I need to be quite specific about this, excluding from consideration the vast ocean of the “the black stuff” consumed from off grocery shelves and in identikit “Irish” pubs around the world. I am referring to a drink pulled from a barrel filled in the St James Gate Brewery on the Liffey in Dublin. Some say Guinness that crosses the Shannon River into the west of Ireland does not survive scrutiny. I’ll not go that far, because what’s essential is not the smooth deep creamy taste. A glass or a pint of Guinness is an event, a happening in a time and a place, not a quantity of 4.2% alcohol with toasted barley and infused with nitrogen.
My first extended stay in Ireland was spent in a tiny row house near the Liberties of Dublin, the neighbourhood where the St James Gate Brewery stands. In the 1980s, coal for the sitting room fire was still delivered on horse-drawn flatbeds. A nun from the convent nearby might bang on the bonnet of your car, jump into the passenger seat, and order you to deliver her somewhere. And the smell of the roasting malt, barley, and hops from the brewery was a constant reminder of what might come at the end of the day in The Bunch of Grapes on old Clanbrassil Street (a pub long since destroyed with the widening of the street for incoming suburban traffic).

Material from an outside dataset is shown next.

0.1142, 0.821, 0.9094], ["O", 0.2486, 0.4189, 0.9069], ["O", 0.8274, 0.1861, 0.6696], ["O", 0.5465, 0.2308, 0.7171], ["Al", 0.1505, 0.9832, 0.6902], ["Zr", 0.2086, 0.975, 0.8784], ["Al", 0.2156, 0.169, 0.8262], ["O", 0.8547, 0.6925, 0.9618], ["Al", 0.6715, 0.167, 0.9458], ["O", 0.694, 0.9494, 0.7868], ["Zr", 0.2773, 0.2587, 0.9295], ["Al", 0.4866, 0.8303, 0.6872], ["O", 0.5176, 0.9914, 0.6692], ["Zr", 0.9119, 0.5124, 0.7746], ["Al", 0.4842, 0.3068, 0.687]]}, "definitions": "The barrier for holes is the channel's valence edge less the insulator's, and that for electrons is the insulator's conduction edge less the channel's. By our own rule, the glass's valence edge passes over one filled level for every 20 anions, which in oxides usually puts it 0.2 to 0.7 eV under the highest, and with nitrogen can put it further. Its conduction edge passes over up to as many empty levels that are spread over fewer than ten atoms.", "run_times": ["r²SCAN and HSE06 on the channel's crystal (8 atoms): 8 s on 16 vCPUs (Intel Xeon).", "melt, quench and vibrations of the glass with PET-MAD, 6 runs (110 atoms): 1,083 to 4,447 s each on 4 vCPUs (AMD EPYC, Intel Xeon).", "r²SCAN relaxation of the glass in the DFT code, 6 runs (110 atoms): 102 to 348 s each on 16 vCPUs (AMD EPYC, Intel Xeon).", "levels of the glass in the DFT code, once with HSE06 and twice with dielectric-dependent PBE0, 6 runs (110 atoms): 188 to 1,112 s each on 16 vCPUs (AMD EPYC, Intel Xeon).", "melt and quench of the insulator on the channel with PET-MAD, 10 runs (279 atoms): 1,060 to 5,962 s each on 16 vCPUs (AMD EPYC, Intel Xeon).", "r²SCAN relaxation of the stack in the DFT code, 10 runs (375 atoms): 129 to 354 s each on 16 vCPUs (AMD EPYC, Intel Xeon)."]}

Assembled with friends after a day’s work, or a day avoiding work, a handful of pints is ordered. Handed over to the table, they are not ready yet. Nitrogen bubbles are still descending down the inside of the glasses, all is cloudy and confused, until a moment of clarity arrives, and the stuff itself comes to rest in translucent darkness beneath a cream-coloured cap. Silently, with a raised eyebrow here or sparkle of an eye there, the company comes to a consensus. It’s Guinness time.
Glasses are lifted, clinked and then—oh dear, it is unspeakable the pleasure. Conversation lights up, flutes and fiddles may be sprung from their cases, and a few more rounds are inevitably ordered before closing time. But while the cacophony and crack of the night lifts up, the ensuing pints are not quite the same. Years pass, then decades, and it’s all taken for granted, and rushed, and something has gone missing. And some of the people, too, have sadly gone. And just when you might suspect you’re a sucker for a marketing ploy, and it all means nothing, you meet some old friends, and the pub is miraculously quiet, and the light is just right, and you recognize in your friends’ eyes what that moment is all about.
Martin Dowling grew up on Milwaukee’s south side. He is an Irish fiddle player and historian. He learned the violin from Patricia Anders of Elm Grove and Irish history from James Donnelly at the University of Wisconsin-Madison. He has lived in Ireland since 1994 and has returned to perform at the Milwaukee Irish Fest over twenty times over the years.